20 Funds that matter
Kleiner Perkins Caufield & Byers II – 1980
KKR 1984 Fund – 1984
Clayton & Dubilier – 1984
Forstmann Little Equity III+ / Debt & Equity Buyout IV – 1986, 1987
Landmark Venture Partners – 1990
First three Apollo vehicles – 1990, 1992
Providence Media Partners – 1991
Advent VII (TA Associates) – 1992
Global Private Equity Fund II (Advent) – 1993
Candover 1994 Fund – 1994
Warburg Pincus Ventures – 1994
Permira Europe I – 1997
Coller International Partners II – 1998
RJH Industrial Partners – 1999
Silver Lake Partners I – 1999
CVC Capital Partners Asia Pacific – 2000
Index Ventures II – 2001
Carlyle Japan Partners – 2001
WLR Recovery Fund II – 2002
Blackstone Capital Partners IV – 2002
Seminal in secondaries
Coller takes liquidity to a new level
London-based private equity secondaries specialist Coller Capital started life humbly, its first fund (CIP I) comprising four investment entities that raised a total of $87 million between 1991 and 1996. Successor fund CIP II closed on $240 million in 1998, and was billed by founder Jeremy Coller as “the first specialist secondaries fund with a global mandate”.

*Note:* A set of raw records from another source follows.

DFT results

According to r2SCAN, Rh₅Fe in Cmmm (remark: metallic, and in good metals electrons carry most of the heat) has a bulk-to-shear modulus ratio of 1.91, a longitudinal sound velocity of 6.09 km s⁻¹, a transverse acoustic velocity of 3.38 km s⁻¹, an average elastic wave velocity vm of 3.77 km s⁻¹, a ΘD of 471 K and a theoretical minimum κL of 1.3 W m⁻¹ K⁻¹.
At the r2SCAN level, Ni₄Ca₂SiP₃ in P4mm (remark: metallic, and in good metals electrons carry most of the heat) shows a bulk-to-shear modulus ratio of 1.60, a longitudinal sound velocity of 6.67 km s⁻¹, a transverse acoustic velocity of 3.90 km s⁻¹, an average elastic wave velocity vm of 4.32 km s⁻¹, a ΘD of 530 K and a theoretical minimum κL of 1.4 W m⁻¹ K⁻¹.
According to r2SCAN+U, CoCuF₅ in C2/c has a bulk-to-shear modulus ratio of 1.37, a longitudinal sound velocity of 4.16 km s⁻¹, a transverse acoustic velocity of 2.53 km s⁻¹, an average elastic wave velocity vm of 2.80 km s⁻¹, a ΘD of 359 K and a theoretical minimum κL of 0.95 W m⁻¹ K⁻¹.
At the r2SCAN+rVV10 level, BiBa₄AsO in I4mm shows a bulk-to-shear modulus ratio of 1.87, a longitudinal sound velocity of 3.34 km s⁻¹, a transverse acoustic velocity of 1.86 km s⁻¹, an average elastic wave velocity vm of 2.08 km s⁻¹, a ΘD of 189 K and a theoretical minimum κL of 0.37 W m⁻¹ K⁻¹.
At the r2SCAN+rVV10 level, C7H8CuIN2O in P-1 shows a bulk-to-shear modulus ratio of 2.17, a longitudinal sound velocity of 2.86 km s⁻¹, a transverse acoustic velocity of 1.53 km s⁻¹, an average elastic wave velocity vm of 1.71 km s⁻¹, a ΘD of 231 K and a theoretical minimum κL of 0.68 W m⁻¹ K⁻¹.
According to r2SCAN, CoMn2RuN4 in P1 (remark: metallic, and in good metals electrons carry most of the heat) has a bulk-to-shear modulus ratio of 2.46, a longitudinal sound velocity of 5.35 km s⁻¹, a transverse acoustic velocity of 2.75 km s⁻¹, an average elastic wave velocity vm of 3.08 km s⁻¹, a ΘD of 418 K and a theoretical minimum κL of 1.3 W m⁻¹ K⁻¹.
According to r2SCAN+rVV10, PtPdSr₆ in Amm2 (remark: metallic, and in good metals electrons carry most of the heat) has a bulk-to-shear modulus ratio of 1.82, a longitudinal sound velocity of 2.85 km s⁻¹, a transverse acoustic velocity of 1.61 km s⁻¹, an average elastic wave velocity vm of 1.79 km s⁻¹, a ΘD of 158 K and a theoretical minimum κL of 0.30 W m⁻¹ K⁻¹.
According to r2SCAN+rVV10, C₅H₁₆N₂O₁₁S₂U in P-1 has a bulk-to-shear modulus ratio of 2.25, a longitudinal sound velocity of 4.16 km s⁻¹, a transverse acoustic velocity of 2.20 km s⁻¹, an average elastic wave velocity vm of 2.46 km s⁻¹, a ΘD of 355 K and a theoretical minimum κL of 1.1 W m⁻¹ K⁻¹.
At the r2SCAN+rVV10 level, AuBiBaTe₃ in P2₁/m shows a bulk-to-shear modulus ratio of 1.91, a longitudinal sound velocity of 2.80 km s⁻¹, a transverse acoustic velocity of 1.56 km s⁻¹, an average elastic wave velocity vm of 1.73 km s⁻¹, a ΘD of 159 K and a theoretical minimum κL of 0.31 W m⁻¹ K⁻¹.
At the r2SCAN level, AlCoFe₂ in Pmmm (remark: metallic, and in good metals electrons carry most of the heat) shows a bulk-to-shear modulus ratio of 2.22, a longitudinal sound velocity of 6.10 km s⁻¹, a transverse acoustic velocity of 3.24 km s⁻¹, an average elastic wave velocity vm of 3.62 km s⁻¹, a ΘD of 473 K and a theoretical minimum κL of 1.4 W m⁻¹ K⁻¹.
At the r2SCAN+rVV10 level, Sn₃SrBr₈ in R-3m shows a bulk-to-shear modulus ratio of 2.32, a longitudinal sound velocity of 2.48 km s⁻¹, a transverse acoustic velocity of 1.30 km s⁻¹, an average elastic wave velocity vm of 1.45 km s⁻¹, a ΘD of 133 K and a theoretical minimum κL of 0.27 W m⁻¹ K⁻¹.
At the r2SCAN+rVV10 level, EuPSe3 in P21/c shows a bulk-to-shear modulus ratio of 1.96, a longitudinal sound velocity of 3.33 km s⁻¹, a transverse acoustic velocity of 1.83 km s⁻¹, an average elastic wave velocity vm of 2.04 km s⁻¹, a ΘD of 206 K and a theoretical minimum κL of 0.45 W m⁻¹ K⁻¹.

MgSb<sub>2</sub>Te<sub>4</sub> in R-3m by MPB, on r2SCAN with the gap of HSE06 (remark: the shortest wavelength that was tried) → shortest wavelength at which a waveguide's dispersion is anomalous 1473 nm
GeO<sub>6</sub>SrTe in P312, gap: own by MPB, on PBEsol → shortest wavelength at which a waveguide's dispersion is anomalous 743 nm
Ba3Sn2O7 in I4/mmm by MPB, on r2SCAN with the gap of HSE06 → shortest wavelength at which a waveguide's dispersion is anomalous 655 nm
Ca<sub>2</sub>CdAs<sub>2</sub> (calcium cadmium arsenide) in Cmc2<sub>1</sub> by MPB, on r2SCAN with the gap of HSE06 → shortest wavelength at which a waveguide's dispersion is anomalous 938 nm
As<sub>2</sub>O<sub>9</sub>Sr<sub>2</sub>Ti in P2<sub>1</sub>/c by MPB, on r2SCAN with the gap of HSE06 → shortest wavelength at which a waveguide's dispersion is anomalous 663 nm
Sr<sub>3</sub>Sn<sub>2</sub>O<sub>7</sub> (strontium tin oxide) in Cmcm, gap: own by MPB, on r2SCAN → shortest wavelength at which a waveguide's dispersion is anomalous 724 nm
KLaNaNbO<sub>5</sub> in P4/nmm by MPB, on r2SCAN with the gap of HSE06 → shortest wavelength at which a waveguide's dispersion is anomalous 660 nm
beta-bismuth niobate by MPB, on r2SCAN with the gap of HSE06 → shortest wavelength at which a waveguide's dispersion is anomalous 627 nm
rocksaline MgMoN<sub>2</sub> by MPB, on r2SCAN with the gap of HSE06 (remark: the shortest wavelength that was tried) → shortest wavelength at which a waveguide's dispersion is anomalous 1130 nm
Sr3Al2O6 in I4/mmm by MPB, on r2SCAN with the gap of HSE06 → shortest wavelength at which a waveguide's dispersion is anomalous 619 nm
Mg<sub>2</sub>OS in Pmmn by MPB, on r2SCAN with the gap of HSE06 → shortest wavelength at which a waveguide's dispersion is anomalous 646 nm
Bi2Mg4O9 in P-3c1 by MPB, on r2SCAN with the gap of HSE06 → shortest wavelength at which a waveguide's dispersion is anomalous 875 nm
Ca2Ti3O8 in C2/m by MPB, on r2SCAN with the gap of HSE06 → shortest wavelength at which a waveguide's dispersion is anomalous 661 nm
B<sub>9</sub>MgN in R-3m by MPB, on r2SCAN with the gap of HSE06 → shortest wavelength at which a waveguide's dispersion is anomalous 609 nm
double perovskite AlCa<sub>2</sub>NbO<sub>6</sub> by MPB, on r2SCAN with the gap of HSE06 → shortest wavelength at which a waveguide's dispersion is anomalous 622 nm
BaZr(BO3)2 in R-3c by MPB, on r2SCAN with the gap of HSE06 → shortest wavelength at which a waveguide's dispersion is anomalous 610 nm
defect chalcopyrite HgIn<sub>2</sub>Te<sub>4</sub>, gap: G0W0 by MPB, on r2SCAN+rVV10 with the gap of G0W0 from r2SCAN → shortest wavelength at which a waveguide's dispersion is anomalous 1056 nm
AgAsS<sub>2</sub> in Pnma by MPB, on r2SCAN with the gap of HSE06 → shortest wavelength at which a waveguide's dispersion is anomalous 776 nm
B<sub>2</sub>O<sub>6</sub>SnTi in R-3 by MPB, on r2SCAN with the gap of HSE06 → shortest wavelength at which a waveguide's dispersion is anomalous 829 nm
La2O2Te in I4/mmm by MPB, on r2SCAN with the gap of HSE06 → shortest wavelength at which a waveguide's dispersion is anomalous 768 nm
thortveitite-type cadmium pyroarsenate by MPB, on r2SCAN with the gap of HSE06 → shortest wavelength at which a waveguide's dispersion is anomalous 679 nm
Sr<sub>3</sub>CaTi<sub>4</sub>O<sub>12</sub> (strontium calcium titanium oxide) in C2 by MPB, on r2SCAN with the gap of HSE06 → shortest wavelength at which a waveguide's dispersion is anomalous 686 nm
AsCdInS in Pmn2<sub>1</sub> by MPB, on r2SCAN with the gap of HSE06 → shortest wavelength at which a waveguide's dispersion is anomalous 1790 nm
cubic strontium titanium oxide by MPB, on r2SCAN with the gap of HSE06 → shortest wavelength at which a waveguide's dispersion is anomalous 693 nm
- Cu₂S₂SiTe₂Zn [Fmm2, no. 42]: r²SCAN density 5.09 g/cm³, energy above competing phases 81 meV/atom, cohesive energy 3.43 eV/atom
- calcium tin telluride CaSn₄Te₅ [R3̄m, no. 166]: r²SCAN+rVV10 volume 32 Å³/atom
- calcium magnesium copper arsenide Ca₂Mg₂CuAs₃ [P6₃/mmc, no. 194]: r²SCAN+rVV10 density 4.00 g/cm³, energy above competing phases 10 meV/atom, cohesive energy 3.73 eV/atom
- tungsten boride W₃B [Cmcm, no. 63], (011) slab: r²SCAN work function 4.7 eV
- GaPSZn [R3m, no. 160]: HSE06 theoretical least direct gap 2.77 eV, density 4.06 g/cm³, energy above competing phases 28 meV/atom
- strontium zinc oxide SrZn₂O₃ [Cmc2₁, no. 36]: HSEsol theoretical band gap 3.3 eV
- strontium zinc oxide SrZnO₂ [Pnma, no. 62]: r²SCAN electronic permittivity by r2SCAN 3.89
- parawollastonite (CaSiO3) [P21/c]: HSE06 theoretical band gap 6.7 eV
- vanadium gallium carbide V₅GaC₂ [Immm, no. 71], (103) slab: r²SCAN+rVV10 work function 5.0 eV
- barium hafnium sulfide BaHfS₃ [Pnma, no. 62]: r²SCAN+rVV10 volume 24 Å³/atom
- CdInPS [R3m, no. 160]: HSE06+D3 theoretical band gap 1.7 eV
- ScAg₂In₄ intermetallic [P4/mmm, no. 123], element: Ag, at: R: r²SCAN, harmonic root-mean-square displacement of Ag along one axis at 0 K by r2SCAN 0.0455 Å, root-mean-square displacement of Ag along one axis at 298 K by r2SCAN 0.120 Å
- Ba5Bi2O2 [Cc], (100) surface: r²SCAN (remark: may be polar) surface energy 0.4 J/m2
- Cd₄SeTe₃ [I4̄2m, no. 121]: r²SCAN+rVV10 energy of formation -0.6 eV/atom
- C₃N₆Sm₂ [C2/m, no. 12]: r²SCAN bulk modulus 104 GPa
- Cu₄GeS₄ [P2₁/c, no. 14]: r²SCAN bulk modulus 76 GPa
- strontium palladium arsenide Sr₄Pd₅As₃ [P6̄m2, no. 187], (112̄8) slab: r²SCAN work function 3.6 eV
- BaErAgS3 [C2/m]: r²SCANh density 5.77 g/cm³, energy above competing phases 9 meV/atom
- calcium niobium oxide CaNbO₄ [P2₁/c, no. 14], (112̄) slab: r²SCAN surface energy 0.9 J/m2
- N₂SiY₃ [P6₃/mmc, no. 194]: r²SCAN net moment 0.0 μB/atom
- Heusler FeRu₂Si: r²SCAN, from the optical spectrum plasma energy of the free electrons 4.65 eV
- rutile O₂Pb: Boltzmann equation in r²SCAN (remark: without scattering by electrons) ratio of the best direction's lattice thermal conductivity to the worst's at 300 K by the Boltzmann equation in r2SCAN 1.24, lattice thermal conductivity in its worst direction at 300 K by the Boltzmann equation in r2SCAN 11.78 W/(m K), mean lattice thermal conductivity in r2SCAN at 300 K 12.74 W/(m K)
- Sr₂InAl₃ intermetallic [Cm, no. 8]: r²SCAN spin polarisation of the current, negative for the minority spin 0.00 %, lowest plasma frequency of any direction 1.93 eV, highest plasma frequency of any direction 3.09 eV, resistivity times mean free path 49.1 10⁻¹⁶ Ω m², resistivity times mean free path, along the best axis 34.1 10⁻¹⁶ Ω m², resistivity times mean free path, along the worst axis 75.1 10⁻¹⁶ Ω m²
- beta-MoB2 [R-3m]: r²SCAN ratio of the second-greatest to the greatest of the three principal plasma energies 0.75, share of sunlight that a flat surface absorbs 43 %, transmittance of daylight through a film 10 nm thick 28 %, plasmonic quality −ε1/ε2 at 633 nm 0.03, reflectance at 633 nm 49 %, contrast of the reflectance between polarisations at 633 nm 19 points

DFT results

- CdZn₄Te₅ (R3m, no. 160), (112̄0) surface, 4.3 Å thick layer: LDA ionization potential 5.5 eV
- Pb₅S₃SeTe (R3m, no. 160), (112̄0) surface, 6.4 Å thick layer: LDA ionization potential 4.8 eV
- CdMg₃Se₂Te₂ (Cmm2, no. 35): r2SCAN electron band mass 0.19 m0
- 2H-WTe₂ (P6₃/mmc, no. 194), 2D sheet, 4L: rev-vdW-DF2 (remark: doubtful) thickness excluding van der Waals radii 24.78 Å, average spacing between neighboring layers 7.046 Å
- Janus PtSSe, 2D sheet, thickness 1 layer: PBE+D3(BJ) (remark: doubtful) CBM depth below vacuum 4.1 eV
- hcp Fe (P6₃/mmc, no. 194), (101̄0) surface, 12.8 Å thick layer: revPBE (remark: doubtful) work function 4.4 eV; vs measured: Fe (Im-3m): work function = 4.81 eV
- BaSrTi₂O₆ (I4mm, no. 107): MACE-MPA-0 (machine-learned potential) (remark: doubtful: the cell and its end members may not have kept one structure) mixing energy relative to BaTiO₃ and SrTiO₃ in the P4mm structure 7.594 meV/atom
- In₄GaAs₅ (Cm, no. 8), neutral As-on-In antisite (As_In) (site 1 of 4), 30 atoms/cell: PBEsol average outward displacement of the defect's nearest neighbors -0.024 Å, displacement d_max of the most displaced host atom 0.034 Å
- YRu₂Si₂ (I4/mmm, no. 139): PBEsol N(E) within ~0.4 eV of EF 0.490 states/eV per atom
- Sr₂HfSnO₆ (I4/m, no. 87), (100) surface, 5.8 Å thick layer: SevenNet-0+D3(BJ) (machine-learned potential) surface energy 1.2 J/m²
- HfNbTi₂O₈ (P422, no. 89): r2SCAN magnetic moment 0.1 Bohr magnetons per atom
- Li₃Bi (P6₃/mmc, no. 194), (0001) surface, 12.7 Å thick layer: HSE06 theoretical smallest direct gap 1.404 eV
- W₂Mo₅, (0001) thin film, approx. thickness: 13 Å, orientation: {111} (parent cubic basis): PBE N(E) within ~0.2 eV of EF 0.791 states/eV per atom
- InTe (P6₃/mmc, no. 194), neutral vacancy on the Te sublattice (V_Te), 32 atoms/cell: PBE+D3(BJ) theoretical gap between the highest occupied and lowest unoccupied levels 0.026 eV
- C (Fd-3m), neutral F interstitial, 54-atom cell, from the pure elements: SevenNet-l3i5 (machine-learned potential) formation energy 9.5 eV
- Cs₂Pt₃S₂Se₂ (Fmm2, no. 42): PBEsol (remark: doubtful) electron band mass 0.96 m0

Not content with achieving one new landmark, the fund then went on to achieve another when it led the $265 million purchase of Shell US Pension Trust’s private equity portfolio soon after the fund had closed. The deal was the largest private equity secondaries purchase that had completed at that point. It comprised positions in seven venture funds, five buyout funds and two mezzanine funds. In addition, the deal may have broken speed records: Coller said the deal was closed within a mere two and a half weeks. Coller’s funds subsequently went into the ten-figure territory, but not before the firm had proven its ability to handle very large private equity secondary transactions.